■ Exercises to complete:
**a)** Read the forum excerpt and state what Binney says he discovered a few weeks after the terrorist attacks.
**b)** List every different full date (month, day and year) that appears in the forum excerpt, giving each one only once.

■ Provided passage:
────

Red and Black fucked around with this message at 02:02 on Jan 19, 2017

Red and Black
Sep 5, 2011

evilweasel posted:

that's a dumb argument by a dumb person

who cares what my interests are, regardless of if you know them or not, they don't change what's right or not it just lets you try to weasel out of being wrong
Who gets prosecuted and who doesn't matters because a system that applies one set of rules to the powerful and another set to those who oppose them doesn't actually have a "rule of law".

I don't personally care if the NSA surveillance program was legal under US law or not because I look at the matter from a moral, not a legal perspective. I do however find it ironic that people like you will call for Snowden's prosecution but show no interest in holding anyone involved in crimes exposed accountable. It's pretty clear hypocrisy from my perspective

Red and Black
Sep 5, 2011

Before Snowden: The Whistleblowers Who Tried To Lift The Veil

quote:

For Binney, the decision to quit the NSA and become a whistleblower began a few weeks after the terrorist attacks of Sept. 11, 2001, when he says he discovered the spy agency had begun using software he'd created to scoop up information on Americans — all without a court order.

────

■ Data records:
Compound & Symmetry & Case & Theory & Remark & Result \\
\hline
otherwise clean Ge(001)-2×1 & - & band of the Ge-H stretch of GeH bonded to three Ge (one mode per cell) at the reacting site before the step I* + H* → HI(g) (at facing atoms of two dimer rows (Ge-I and Ge-H)), 2.6 nm² cell & r2SCAN+rVV10 & - & mean bond distance of the stretching bonds 1.536 Å; axial component of the bond's Cartesian interatomic force constant 15.5 eV/Å² \\
cubic C & #227 & ruthenium substitutional, neutral & PBEsol (partly with r2SCAN force constants) + T-matrix and Boltzmann transport & the same calculation in r2SCAN missed its lab check; from a small supercell, whose images affect the defect strongly & 300 K lattice thermal conductivity at a defect density of 1E17 cm-3 2280 W/(m K); lattice thermal conductivity at room temperature for a defect concentration of 1 × 10¹⁸ cm⁻³ 2140 W/(m K); k$_{L}$ (300 K, defect conc. 1e19 cm⁻³) 1530 W/(m K); phononic thermal conductivity at room temperature with 1 × 10²⁰ defects per cubic centimeter 537 W/(m K) \\
gaseous ZnH(OiPr) & - & name: hydrido(isopropoxo)zinc & ωB97M-V//ωB97X-D3(BJ) & not checked against measurements; the ion is at best metastable & EA_adiab -0.08 eV; vertical detachment energy (VDE) of the anion 0.85 eV \\
zincite (ZnO) & - & arsenic incorporated on the zinc sublattice, charge +3, no free-carrier scattering, 1e20 defects/cm³, averaged over directions & r2SCAN + T-matrix and Boltzmann transport & this method missed its lab check on dopants that give free carriers; the defect's scattering is probably a little low & lattice thermal conductivity κ$_{L}$ at room temperature for a boundary mean free path of 20 nm 7.53 W/(m K); lattice thermal conductivity κ$_{L}$ at room temperature for a boundary mean free path of 100 nm 12.3 W/(m K); lattice thermal conductivity κ$_{L}$ at room temperature for a boundary mean free path of 1000 nm 18.7 W/(m K) \\
a-InGaZnO (In:Ga:Zn = 4:2:3) & - & O atom (bonded to 3 In and 1 Zn; to 3 In without the defect; 2.54 Å from the defect) at an O vacancy holding one H (charge +1; as H on metal; the missing O was bonded to 1 In, 1 Ga and 1 Zn; nearest metals Ga at 2.0 Å, Zn at 2.0 Å, In at 2.2 Å, In at 3.2 Å and In at 3.3 Å) & DFT-r2SCAN & not checked against measurements; a learned potential made the glass; includes a lasting rearrangement of the glass; without the cell's charged background, about 0.2 eV higher per unit of positive charge; with the core hole its sign may differ & O 1s XPS binding energy shift (initial-state approximation) referenced to the mean of all O sites in the defect-free film 0.71 eV; initial-state ΔBE(O 1s) vs. the same atom without the defect 0.90 eV \\
β-Si$_{3}$N$_{4}$ & - & nitrogen interstitial, net spin 0 μB at charge -1 and 1 μB at charge -2, in a metastable form at charge -1 & HISS & one charge is never the lowest (negative U); such values missed their lab check & relaxation energy in charge state -1, from the equilibrium geometry of charge state -2 2.69 eV; Huang–Rhys factor for lattice relaxation after the charge-state change -2 → -1, evaluated in charge state -1 51; effective vibrational energy ħΩ of the charge -1 state along the -1/-2 configuration coordinate 50 meV; effective vibrational energy ħΩ of the charge -2 state along the -1/-2 configuration coordinate 62 meV; emission FWHM at 0 K for hole capture in charge state -2 0.68 eV \\
Na$_{2}$Si$_{2}$O$_{5}$ (amorphous) & - & reaction Si-O + H2O → Si-OH + H-O of one molecule with one Si-O bond, at one 1.57 Å bond picked for a low transition state, with the attacked Si bonded to 4 O, and the leaving O to 1 Si and 3 Na at angles of 92°, 100° and 147° to the bond, with the molecule beside it, before it reacts & r2SCAN+rVV10 & a learned potential made the glass; other bonds change too & partial charge of the attacked silicon from Bader analysis 3.22 e; net atomic charge of the leaving O from Bader analysis -1.60 e; net Bader charge on the reacting molecule's O -1.33 e; Bader charge of the transferred hydrogen 0.64 e \\
dissociative electron attachment to gas-phase WO$_{2}$Cl yielding WOCl⁻ + O & - & - & B2GP-PLYP-D3(BJ)//ωB97X-D3(BJ) & not checked against measurements; a ground state's spin is unsure & minimum energy thermochemically required for the reaction at 0 K 5.45 eV \\
amorphous In-Ga-Zn oxide (In:Ga:Zn = 10:1:1) & - & O atom (neighbours In at 2.15 Å (which has 3 O), In at 2.17 Å (5 O), In at 2.19 Å (5 O), In at 2.37 Å (6 O); 2.45 Å from the defect) at an O vacancy (charge 0; the missing O was bonded to 3 In; nearest metals In at 1.5 Å, In at 1.9 Å, In at 2.6 Å, In at 3.0 Å and In at 3.5 Å) & r2SCAN with a full core hole & such values missed their lab check; a learned potential made the glass & O K-edge NEXAFS onset shift referenced to the same atom without the defect -0.26 eV; O K-edge XANES centroid shift (same atom, with defect minus without) -0.59 eV \\
the reaction RhH(PF3)2* → Rh(PF3)2* + H* on Rh(111) & - & - & rev-vdW-DF2 & - & TS Rh···H distance (bond cleavage) 2.36 Å; absolute value of the transition-state imaginary frequency, frozen slab 322 cm-1; net atomic Bader charges summed over the adsorbate in the transition state -0.15 e; zero-point energy correction to the forward activation energy -0.04 eV \\
a-InGaZnO$_{4}$ at a low density of 5.53 g/cm³ & - & In atom (bonded to 6 O; to 5 O without the defect; 3.66 Å from the defect) at an O vacancy (charge +2; the missing O was bonded to 1 In, 2 Ga and 1 Zn; nearest metals In at 2.4 Å, Ga at 2.5 Å, Zn at 2.5 Å, Ga at 2.7 Å and Ga at 3.3 Å) & HSE06 on r2SCAN geometries & such values missed their lab check, which had only other elements; a learned potential made the glass & nuclear quadrupole interaction constant C_Q(¹¹⁵In) -150 MHz \\
gaseous Mo(N(CH3)2)Cl3 & - & - & PW6B95-D3(BJ)//ωB97X-D3(BJ) & the singlet is spin-contaminated, so the true gap may be twice this & singlet–triplet splitting E(S) − E(T) 25.0 kJ mol⁻¹ \\
the gas-phase oxidative addition RhCl(PF3) + NH3 → RhH(NH2)Cl(PF3) & - & - & PBE0-D3(BJ)//ωB97X-D3(BJ) & the same calculation in ωB97M-V missed its lab check on activation energies & enthalpy of the singlet transition state relative to the separated reactants at 298 K 4.9 kJ mol⁻¹ \\
F-doped amorphous Ga-Zn-O (one F_O, Ga:Zn = 5:1) & - & charge -1, as a fluoride ion, with two electrons trapped near it, with F bonded to Ga at 1.92 Å, Ga at 2.16 Å & DFT-r2SCAN & a learned potential made the glass; the ion has left its site, so it's more like an interstitial near a neutral vacancy & highest defect-mode frequency in the harmonic, fixed-host approximation 391 cm-1; net charge on that F (Bader partitioning) -0.80 e \\
W(110) (clean surface) & - & reaction Ta(NtBu)(NMe2)3 → C10H26N4Ta* + H* (by C-H scission; Ta(NtBu)(NMe2)3 = (tert-butylimido)tris(dimethylamido)tantalum) at a full inhibitor layer of (dimethylamino)trimethylsilane (bound by SiMe3(NMe2) → SiC5H14N* + ½ H2; 2.0 per nm²), 1.48 nm² cell & r2SCAN+rVV10 & not checked against measurements; the inhibitors move aside, over an unknown barrier & E$_{TS}$ − E(separated reactants) 0.67 eV; activation barrier from the adsorbed state 1.41 eV; ΔE$_{TS}$, inhibited minus uninhibited surface, each at its best site 4.70 eV; ΔE$_{r}$ for forming the adsorbed products from the non-interacting reactants -0.50 eV \\
cubic HfN & #225 & ruthenium incorporated on the hafnium sublattice & DFT-r2SCAN & - & net Bader charge of ruthenium -0.07 e; μ(Ru) 0.0 Bohr magnetons; defect relaxation volume 4.0 Å3; minimum Ru-N distance 2.04 Å; minimum Ru-Hf distance 2.52 Å \\
the gas-phase protolysis HfI4 + HCl → HfClI3 + HI & - & - & ωB97X-D3(BJ) & - & entropy of activation at 298 K with respect to the free reactants (singlet channel, 1 bar standard state) -127.4 J/(mol K); ZPVE term in the enthalpy barrier for the singlet channel with respect to infinitely separated reactants -5.3 kJ mol⁻¹ \\
gaseous Nb(OMe)3 & - & name: trimethoxoniobium & r2SCAN-D4//ωB97X-D3(BJ) & not checked against measurements & vertical ionization energy 5.45 eV; ionization energy (adiabatic) 5.41 eV; EA_adiab 0.21 eV; vertical detachment energy (VDE) of the anion 0.29 eV \\
bare, unpassivated (110) RuAl & - & C atom (bonded to 3 C, and to Ru of the surface) of intact adsorbed Pt(MeCp)Me3, coverage 1.00 per nm² & RPBE ΔSCF on r2SCAN+rVV10 geometries & its lab check passed, but had no case like this; partly dissociated, with a bond stretched by over 18%; at best metastable, as a reacted form is lower & C 1s core-level binding energy relative to E$_{F}$ (calibrated against one experimental peak) 284.21 eV \\
Y-doped wurtzite Al$_{0.67}$Sc$_{0.33}$N with Y on 8.33% of cation sites & - & stress-free, one quasi-random Al28Sc16Y4N48 cell, uniform polarization reversal through the layered hexagonal structure & DFT-PBEsol & - & P$_{s}$ along c (ΔP/2) 98.6 μC cm⁻² \\
fcc Cu(111) / ~10 Å melt-quenched Ti$_{3}$SiN$_{4}$ / fcc Cu(111) junction & - & mean of 3 small samples, listed from the bottom up, close-packed rows parallel, the two leads aligned & DFT-r2SCAN & this method missed its lab check; a learned potential made the glass & rigid work of separation at the weakest rigid cut 2.09 J/m²; relaxed work of separation at the weakest rigid cut 1.61 J/m² \\
α-Al2O3 & R-3c & interstitial H next to interstitial H, charge +2 & DFT-r2SCAN & - & net Bader charge of one oxygen atom located 2.4 Å from the centre of the defect -1.64 e; net Bader charge of one aluminum atom located 2.6 Å from the centre of the defect 2.51 e; net Bader charge of one aluminum atom located 3.0 Å from the centre of the defect 2.52 e; net Bader charge of one oxygen atom located 3.1 Å from the centre of the defect -1.69 e; net Bader charge of one oxygen atom located 3.2 Å from the centre of the defect -1.69 e; net Bader charge of one oxygen atom located 3.3 Å from the centre of the defect -1.69 e \\
H-terminated Si$_{0.5}$Ge$_{0.5}$(100)-(2×1) (one H per dimer atom) & - & band of the Ge-H stretch of GeH bonded to Ge and two Si (2 modes per cell), 1.2 nm² cell & rev-vdW-DF2 & one random arrangement of the alloy & intensity-weighted band centre (harmonic) 1974 cm-1 \\
4H-SiC (space group P6₃mc) in which Te replaces 2.78% of the C atoms (1.3×10²¹ cm⁻³) & - & periodic array of neutral dopants, site beside 4 Si (hexagonal), at the undoped r2SCAN lattice, site symmetry m, no spin-orbit coupling & TASK on r2SCAN geometries & not checked against measurements; another form is close in energy, and other methods may prefer it & relative conduction band velocity at E$_{F}$ assuming one electron per dopant (doped over undoped, with the dopant-array band-folding correction) 0.82; spectral weight retained by the unfolded CB at the energy that one electron per dopant would fill it to 60 %; Te character of the CB (at E$_{F}$ for 1 e⁻ per dopant) 4.9 %; replaced-atom character of the undoped conduction band at the energy corresponding to a filling of one electron per dopant 0.7 % \\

────

■ Task-by-task answers:
**a)** That the spy agency had begun using software he'd created to scoop up information on Americans, all without a court order.

**b)** Jan 19, 2017; Sep 5, 2011; Sept. 11, 2001